Linear Correlations of Gibbs Free Energy of REE Phosphates (Monazite, Xenotime, and Rhabdophane) and Internally Consistent Binary Mixing Properties

Abstract

Rare Earth Elements (REE) phosphates (monazite, xenotime, and rhabdophane) are critical REE-bearing minerals typically formed in hydrothermal and magmatic ore deposits. The thermodynamic properties of those REE minerals are crucial to understanding the solubility, speciation, and transport of REE complexes.

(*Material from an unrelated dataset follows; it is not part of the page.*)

Calculated properties

According to r²SCAN+rVV10 shifted to the HSE06 gap, YNpBr6 (C2) has a n(589 nm) nearly ⊥ ab of 1.83, a b-axis refractive index at 589 nm of 1.88 and a n(589 nm) at 4° from the a axis of 1.91. At the r²SCAN+rVV10 shifted to the HSE06 gap level, (HBr)2(HI) (#36) shows a refractive index at 589 nm for light polarized along a of 1.64, a b-axis refractive index at 589 nm of 1.92 and a refractive index nc at 589 nm of 1.92. At the r²SCAN shifted to the HSE06 gap level, Ba7H12I2 (#174) shows a refractive index at 589 nm (E ⊥ c) of 2.07 and a refractive index nc at 589 nm of 2.05. At the r²SCAN shifted to the HSE06 gap level, CaLa2S2F4 (#139) shows a refractive index at 589 nm (E ⊥ c) of 2.23 and a refractive index nc at 589 nm of 2.06. At the r²SCAN shifted to the HSE06 gap level, KHgRu2O8 (#2) shows a n(589 nm) at 27° from the a axis of 0.97, a refractive index at 589 nm for light polarized at 54° to b of 1.83 and a n(589 nm) nearly ⊥ ab of 2.02. At the r²SCAN+rVV10 shifted to the HSE06 gap level, C8H16Br2CuN8O2 (#14) shows a b-axis refractive index at 589 nm of 1.68, a 589 nm refractive index for polarization 26° off the c-axis of 1.72 and a n(589 nm) at 42° from the a axis of 1.78. According to r²SCAN shifted to the HSE06 gap, Na2Sn2Ge2O7 (#147) has a refractive index at 589 nm (E ⊥ c) of 2.11 and a refractive index nc at 589 nm of 1.91. At the r²SCAN+rVV10 shifted to the HSE06 gap level, Sn3Se2I2 (C2/m) shows a n(589 nm) nearly ⊥ ab of 3.83, a n(589 nm) at 4° from the a axis of 4.53 and a b-axis refractive index at 589 nm of 5.02. According to r²SCAN shifted to the HSE06 gap, Sr2Mn2O4Te (Pnma) has a refractive index at 589 nm for light polarized along a of 2.33, a b-axis refractive index at 589 nm of 2.15 and a refractive index nc at 589 nm of 2.41. According to r²SCAN+rVV10 shifted to the HSE06 gap, BiCdO2F (#11) has a n(589 nm) at 16° from the a axis of 2.04, a 589 nm refractive index for polarization 20° off the c-axis of 2.12 and a b-axis refractive index at 589 nm of 2.14. According to r²SCAN+rVV10 shifted to the HSE06 gap, HgGa4Sb4Te (#160) has a refractive index at 589 nm (E ⊥ c) of 4.50 and a refractive index nc at 589 nm of 5.04. According to r²SCAN+U shifted to the HSE06 gap, NiP2O7 (#148) has a refractive index at 589 nm (E ⊥ c) of 2.54 and a refractive index nc at 589 nm of 2.42. At the r²SCAN+rVV10 shifted to the HSE06 gap level, K4La3BiS8 (#166) shows a refractive index at 589 nm (E ⊥ c) of 2.46 and a refractive index nc at 589 nm of 2.27. According to r²SCAN shifted to the HSE06 gap, InGa2N3 (#9) has a refractive index nc at 589 nm of 2.63, a b-axis refractive index at 589 nm of 2.66 and a refractive index at 589 nm normal to the bc plane of 2.66. At the r²SCAN+rVV10 shifted to the HSE06 gap level, Cs2Sn2SeS2 (#12) shows a 589 nm refractive index for polarization 27° off the c-axis of 2.56, a n(589 nm) at 59° from the a axis of 3.47 and a b-axis refractive index at 589 nm of 3.38. According to r²SCAN+rVV10 shifted to the HSE06 gap, LiGdBr4 (#88) has a refractive index at 589 nm (E ⊥ c) of 1.91 and a refractive index nc at 589 nm of 1.93. At the r²SCAN shifted to the HSE06 gap level, RbTiF5 (#74) shows a refractive index at 589 nm for light polarized along a of 1.44, a b-axis refractive index at 589 nm of 1.53 and a refractive index nc at 589 nm of 1.53. At the r²SCAN+rVV10 shifted to the HSE06 gap level, NbSbF10 (#2) shows a refractive index at 589 nm for light polarized at 30° to b of 1.50, a n(589 nm) at 15° from the a axis of 1.53 and a 589 nm refractive index for polarization 29° off the c-axis of 1.55. At the r²SCAN+rVV10 shifted to the HSE06 gap level, Ba2OS (R-3m) shows a refractive index at 589 nm (E ⊥ c) of 2.14 and a refractive index nc at 589 nm of 2.18. At the r²SCAN+U shifted to the HSE06 gap level, Ca2MnVO6 (P21/m) shows a b-axis refractive index at 589 nm of 2.74, a 589 nm refractive index for polarization 27° off the c-axis of 2.82 and a n(589 nm) at 24° from the a axis of 2.93. At the r²SCAN+U shifted to the HSE06 gap level, V4O5F7 (P1) shows a refractive index at 589 nm for light polarized at 47° to b of 1.73, a n(589 nm) at 26° from the a axis of 2.26 and a 589 nm refractive index for polarization 28° off the c-axis of 2.42. At the r²SCAN+U shifted to the HSE06 gap level, Li3Cr3SiO8 (#166) shows a refractive index at 589 nm (E ⊥ c) of 2.03 and a refractive index nc at 589 nm of 1.84. At the r²SCAN+rVV10 shifted to the HSE06 gap level, KNa2P (#59) shows a refractive index at 589 nm for light polarized along a of 2.66, a b-axis refractive index at 589 nm of 2.87 and a refractive index nc at 589 nm of 3.07. At the r²SCAN shifted to the HSE06 gap level, Ca3BCNBr2 (#62) shows a refractive index at 589 nm for light polarized along a of 2.10, a b-axis refractive index at 589 nm of 2.06 and a refractive index nc at 589 nm of 2.30. According to r²SCAN+rVV10 shifted to the HSE06 gap, CaY2Se4 (#74) has a refractive index at 589 nm for light polarized along a of 2.63, a b-axis refractive index at 589 nm of 2.59 and a refractive index nc at 589 nm of 2.68. According to r²SCAN shifted to the HSE06 gap, Ba2LaNbO6 (#12) has a b-axis refractive index at 589 nm of 2.10, a n(589 nm) at 18° from the a axis of 2.11 and a 589 nm refractive index for polarization 17° off the c-axis of 2.12. According to r²SCAN+rVV10 shifted to the HSE06 gap, Cs3Pd2Br7 (#139) has a refractive index at 589 nm (E ⊥ c) of 2.61 and a refractive index nc at 589 nm of 2.35. At the r²SCAN shifted to the HSE06 gap level, CuSc2B4O10 (#14) shows a b-axis refractive index at 589 nm of 1.83, a refractive index at 589 nm for light polarized along a of 1.87 and a refractive index nc at 589 nm of 1.90. According to r²SCAN+rVV10 shifted to the HSE06 gap, C2H2N4O3 (P21/c) has a n(589 nm) nearly ⊥ ab of 1.73, a n(589 nm) at 4° from the a axis of 1.98 and a b-axis refractive index at 589 nm of 2.00. At the r²SCAN shifted to the HSE06 gap level, IrCdTlH6 (#149) shows a refractive index at 589 nm (E ⊥ c) of 2.43 and a refractive index nc at 589 nm of 2.47. According to r²SCAN+U shifted to the HSE06 gap, Ca2MnO3 (#164) has a refractive index at 589 nm (E ⊥ c) of 1.93 and a refractive index nc at 589 nm of 1.92. At the r²SCAN shifted to the HSE06 gap level, SrLaMgNbO6 (I-4) shows a refractive index at 589 nm (E ⊥ c) of 2.09 and a refractive index nc at 589 nm of 2.14.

However, the standard-state Gibbs free energy of formation (∆G°f) values reported for these minerals in the literature vary by up to 25 kJ mol−1. Here, we present linear free energy relationships that allow the evaluation and estimation of the ∆G°f values at 25 °C and 1 bar for the three minerals from the ionic radius (rREE3+) and the non-solvation Gibbs free energy contribution to the REE3+ aqua ion (∆G°n, REE3+): ∆G°f,monazite − 399.71 rREE3+ = 1.0059 ∆G°n,REE3+ − 2522.51; ∆G°f,xenotime − 344.08 rREE3+ = 0.9909 ∆G°n,REE3+ − 2451.53; and ∆G°f,rhabdophane − 416.17 rREE3+ = 1.0067 ∆G°n, REE3+ − 2688.86. Moreover, based on the new dataset derived for REE end-members, we re-fitted the binary Margules parameter (W) from previous theoretical calculations into linear correlations: W + 0.00204 ∆G°’n,monazite = 39.3549 ∆V + 0.0641; W + 0.00255 ∆G°’n,xenotime = 25.4885 ∆V − 0.0062. The internally consistent thermodynamic properties of these REE phosphates are incorporated into the computer program Supcrtbl, which is available online at Zhu’s research website.